Assuming the XML is well formed, such as
<?xml version="1.0" encoding="UTF-8"?>
<weblogic-service>
<service_info name="dummyapp" version="5.0"/>
<object name="WebApplications">
<item Location="dummyapp/ear/dummyapp.ear" name="dummy"/>
</object>
<object name="jdbc_oracle_nonxa">
<item db_name="MYDB1" db_user="dummyapp_user" global_trans="None" initial_size="10" jndi_name="dummyapp-aty-ds" max_size="25" name="dummyapp-aty-ds" statement_cache_size="10"/>
</object>
</weblogic-service>
(I've closed tags that were not closed in the question)
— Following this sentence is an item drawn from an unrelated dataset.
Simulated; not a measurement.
{"formula": "Y4AuSe2S", "space_group": "P2/m", "property": "orbital make-up of the electronic states", "method": {"name": "r²SCAN, with Löwdin's projections of the states", "program": "our DFT code", "known_error": "In our tests on 61 crystals, our DFT code and VASP agreed within 0.05 eV on a centre and 1 point on a share nine times in ten, but another choice of orbitals often changes a share by 10 to 60% of itself, and typically moves a centre by 0.1 eV, or by 0.3 for an early metal's d and 0.7 for a metal's p."}, "notes": ["Our DFT code projects the states on free atoms' orbitals, made orthogonal by Löwdin's method, and our own script averages over energy, so counts and shares are approximate.", "A shell's centre is the mean energy of the middle 80% of its filled states, over all its element's atoms, and its marks are the means around their 10% and 90% points. Its count includes its share of the bonds, so a formally empty shell has one too.", "Energies are from the Fermi level, and states are counted down to −12 eV, or −17 for Y 4d, Se 4p and S 3p. A shell may have gaps between its marks, so its centre is a mean and needn't be a level. Weight in a distant band can pull a mark far out, and the centre too.", "Densities of states are of both spins, and are converged to about 5%, except beside narrow peaks and in dips. Those at the Fermi level are averaged over about 0.1 eV, so beside a steep edge they take in its tail.", "The rest of the states lies in shells that aren't named, such as most elements' outer s, or in no orbital, as between the atoms. Most metals' empty p shells aren't projected on, so their neighbours' counts and shares take in part of that weight.", "The d shell of Y is wide enough to take in part of the neighbours' states, so its weight in the filled states and at the Fermi level can be too high.", "These states are calculated without spin–orbit coupling, which would split Au 5d and Se 4p."], "structure": {"cell": {"a": 7.128, "b": 3.986, "c": 7.139, "beta": 108.79}, "sites": [["Y", "2m", 0.2383, 0, 0.7441], ["Y", "2n", 0.2399, 0.5, 0.2474], ["Au", "1a", 0, 0, 0], ["Se", "1e", 0.5, 0.5, 0], ["Se", "1g", 0.5, 0, 0.5], ["S", "1f", 0, 0.5, 0.5]], "relaxed_in": "r²SCAN", "starting_structure": "a calculated one from the Alexandria database"}, "values": {"filled_shells": {"Y 4d": {"electrons_per_atom": 2.1, "centre_eV": -3.09, "lower_mark_eV": null, "upper_mark_eV": -0.3}, "Au 5d": {"electrons_per_atom": 9.5, "centre_eV": -5.4, "lower_mark_eV": -5.7, "upper_mark_eV": -4.7}, "Se 4p": {"electrons_per_atom": 4.6, "centre_eV": -4.69, "lower_mark_eV": -6.0, "upper_mark_eV": -3.8}, "S 3p": {"electrons_per_atom": 4.7, "centre_eV": -5.06, "lower_mark_eV": -6.1, "upper_mark_eV": -4.1}}, "states_at_the_fermi_level_per_eV_per_atom": 0.54, "mean_states_per_eV_per_atom_in_ranges_from_the_fermi_level": {"−1.5 to 0 eV": 0.42, "−0.3 to 0 eV": 0.55, "0 to 0.3 eV": 0.42, "0 to 1.5 eV": 0.47}, "shares_at_the_fermi_level_percent": {"Y 4d": 76, "Se 4p": 5, "Au 5d": 2, "S 3p": 1, "the rest": 16}, "states_at_the_fermi_level_per_eV_per_atom_of_its_element": {"Y 4d": 0.82, "Au 5d": 0.067, "Se 4p": 0.11, "S 3p": 0.057}}, "ground_state": {"method": "r²SCAN", "program": "our DFT code", "energy_above_hull_meV_per_atom": 30, "magnetic_order": "none"}, "notes_on_the_results": {"notes": ["Part of Y 4d lies far down, among the s bands, which pull its lower mark down to −8.7 eV, so that isn't given as a value.", "Within 1.5 eV of the Fermi level the density of states, per eV and atom and averaged over about 0.1 eV, is highest (0.75) at −0.65 eV. It stays above half of that from −0.93 to +0.18 eV. Unaveraged, it is under 0.002, as in a gap or a very light band, from about −3.32 to −1.42 eV."]}, "run_times": {"this_property": ["Our DFT code, r²SCAN single point with density of states (8 atoms, 324 k-points, 1,700-point k-mesh for the density of states): 36 s on 16 vCPUs (AMD EPYC)."]}}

... then the following will output 25 (for this example):
xml sel -t -v '//item/@max_size' -nl file.xml
This is using XMLStarlet to get the value of the max_value attribute of all item nodes. The -nl at the end inserts a newline after the output.
If you need to be more specific and only look at the item node in the object node whose name is jdbc_oracle_nonxa:
xml sel -t -v '//object[@name="jdbc_oracle_nonxa"]/item/@max_size' -nl file.xml
Note that XMLStarlet is installed as xmlstarlet rather than xml on some systems.